Shift heritage

Saint Laurent to the Rive Gauche: YSL set to move back to its spiritual home to Paris’ Left Bank
By Alex James Taylor | Fashion | 25 March 2015
Photography Hedi Slimane
Above:

Photography Hedi Slimane

In 1966 Yves Saint Laurent revealed his Rive Gauche ready-to-wear line, inspired by the beatnik style worn by the Paris district’s residents, and opened his Left Bank boutique, a move that broke barriers of exclusivity and pioneered a new wave vision of fashion.

Nearly fifty years on, we see a mirroring of this moment in the fashion house’s history with Hedi Slimane’s announcement of plans to relocate the Saint Laurent headquarters, after more than four decades on the Avenue George V, to Penthemont Cistercian Abbey at 37 Rue de Bellechasse, on Paris’ Left Bank. 
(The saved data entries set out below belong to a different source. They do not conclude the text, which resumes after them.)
Neural-network predictions (not calculations):

| crystal | symmetry | system | functional | remark | result |
|---|---|---|---|---|---|
| amorphous 77.9SiO₂–16.3La₂O₃–5.8TiO₂ (mol%) | - | - | ML-r2SCAN | a learned potential made the glass | energy of formation per atom -3.2 eV/atom |
| trigonal LaYGeICl | P-3m1 | at a temperature of 300 K | ML-r2SCAN+rVV10 | - | lattice thermal conductivity κ_pure of isotopically pure material 4 W m⁻¹ K⁻¹ |
| amorphous Sb₂₃As₁₃Se₅₉Te₅ | - | - | ML-r2SCAN with HSE06's shift | a learned potential made the glass; this method failed a lab check | estimated E_Tauc 1.3 eV |
| Ru(10-11)/single-layer HfSe₂ | - | - | ML-r2SCAN+rVV10 | - | ideal work of separation (unrelaxed) 1.5 J m⁻² |
| tetragonal LuTaO₄ | I4₁/a | (001) surface, from the bulk band edges | ML-r2SCAN | - | E_vac − E_VBM 8.0 eV |
| tetragonal Sn | I4₁/amd | Ir at infinite dilution | ML-r2SCAN | - | dissolution energy from the elemental solute 0.2 eV |
| amorphous Si₉Ge₁₉Se₇₂ | - | - | ML-r2SCAN+rVV10 | a learned potential made the glass | modulus of elasticity 13 GPa |
| tetragonal Zn₂SbO₄ | P4₁ | - | ML-HSE06 | - | estimated E_g 2.2 eV |
| fcc Au(111)/cubic GaN(110) interface, lattice match 2 | - | - | ML-r2SCAN+rVV10 with HSE06 band edges | this method failed a lab check | Schottky barrier Φ_n 1.2 eV |
| trigonal AlSi₂S | P-3m1 | - | ML-r2SCAN+rVV10 | - | bulk modulus B_0 47 GPa |
| Hf4Ti2C3S3 | C2/c | (11-1) surface | ML-r2SCAN | - | surface energy per unit area 1.7 J m⁻² |
| triclinic ordered K₀.₅Li₀.₅Al₀.₅Ga₀.₅Br₂Cl₂ | P1 | - | ML-r2SCAN+rVV10 | - | m_e* 0.7 m_0 |
| Zn2SnGeN4 | P2 | interstitial H | ML-HSE06 | further charges may be stable | (0/+1) thermodynamic transition level above the valence band edge 2.0 eV |
| amorphous Si₀.₉₂Sc₀.₀₈O₁.₄₂₅N₀.₃₅₆ | - | - | ML-HSE06 | a learned potential made the glass | estimated band gap (tail states included) 4.6 eV |
| monoclinic BaSrFe₄O₇ | Cc | (13-3) surface, from the bulk band edges | ML-r2SCAN+U | - | E_vac − E_VBM 4.4 eV |
| Pt7Cu on Si(110) | - | - | ML-r2SCAN with HSE06 band edges | this method failed a lab check | Schottky barrier Φ_n 0.6 eV |
| amorphous Sb₃₉Si₁₂S₃₈Te₁₁ | - | - | ML-r2SCAN+D3 | a learned potential made the glass | estimated E_g excluding tail states 1.5 eV |
| PtSn₄/Si(100) contact | - | - | ML-r2SCAN | - | interface energy E_int 0.7 J m⁻² |
| orthorhombic Rb₂K₂MgGa₂As₄ | Pbcm | - | ML-r2SCAN+rVV10 | - | bulk modulus B_0 25 GPa |
| monoclinic In₃Ru₁₁O₂₀F₁₁ | C2 | - | ML-r2SCAN | - | estimated E_g 0.0 eV |
| Mg(0001)/LaInO₃(100) (orthorhombic perovskite type) interface | - | - | ML-r2SCAN+rVV10 | this method failed a lab check | interface separation energy 1.7 J m⁻² |
| LaSF | P63/mmc | - | ML-r2SCAN | - | m_e* 0.6 m_0 |
| amorphous Ga₃₄Se₆₆ | - | - | an ML model of a learned potential | - | density ρ 4.5 g/cm³ |
| orthorhombic ordered Fe₅Si₀.₅Ge₂.₅Ni₈ | Pmmm | V_Ge⁰, Ge-rich conditions | ML-r2SCAN | - | energy of formation 1.4 eV |
| TiZr5O12 | C2 | - | ML-r2SCAN | - | high-frequency dielectric constant ε_∞ 5.3 |
| TaTiC2 | R-3m | - | ML-r2SCAN, quasi-harmonic to first order | - | α_V/3 at 300 K (r2SCAN) 6 ppm/°C |
| orthorhombic Cs₆K₁₃Tl₃Ag₂Bi₁₀ | Ibam | - | ML-r2SCAN+rVV10 | - | estimated E_g 0.6 eV |
| hexagonal BN(0001) grown on monoclinic As₂Te₃(001) | - | - | ML-r2SCAN+rVV10 | this method failed a lab check | work of separation per unit area 0.3 J m⁻² |
| amorphous Sb13Ge17S70 | - | - | ML-r2SCAN+D3 | a learned potential made the glass | energy of formation per atom -0.2 eV/atom |
| cubic BeSn₃RuF₄ | P-43m | - | ML-HSE06 | - | estimated E_g 2.1 eV |
| Si0.84375Ge0.15625/Si0.28125Ge0.71875 on Si0.375Ge0.625(001) | - | - | ML-HSE06 + spin-orbit coupling | this method failed a lab check | conduction band step from Si₀.₈₄₃₇₅Ge₀.₁₅₆₂₅ to Si₀.₂₈₁₂₅Ge₀.₇₁₈₇₅ 0.5 eV |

This announcement follows the recent relocation of the YSL Salons De Couture and Paris Ateliers to the nearby L’Hôtel de Sénecterre, a 17th-Century townhouse designed by the king’s architect, Thomas Gobert.

Photography Hedi Slimane

Photography Hedi Slimane

Heritage runs deep in Slimane’s dialogue, just consider his FW15 menswear collection, a significant nod towards the iconic Rive Gauche collection. Paris’ Left Bank was a scene of much influence for Yves Saint Laurent, the designer found inspiration in the region’s liberal, bohemian lifestyle, historically home to artists, rebels, and intellectuals. Fascinated by the cool, boho aesthetic around him he sought to translate the look from the street to the catwalk, encouraged by his Left Bank muses Loulou de la Falaise and Betty Catroux.

The move will be finalised by 2018 with design overseen by Hedi Slimane.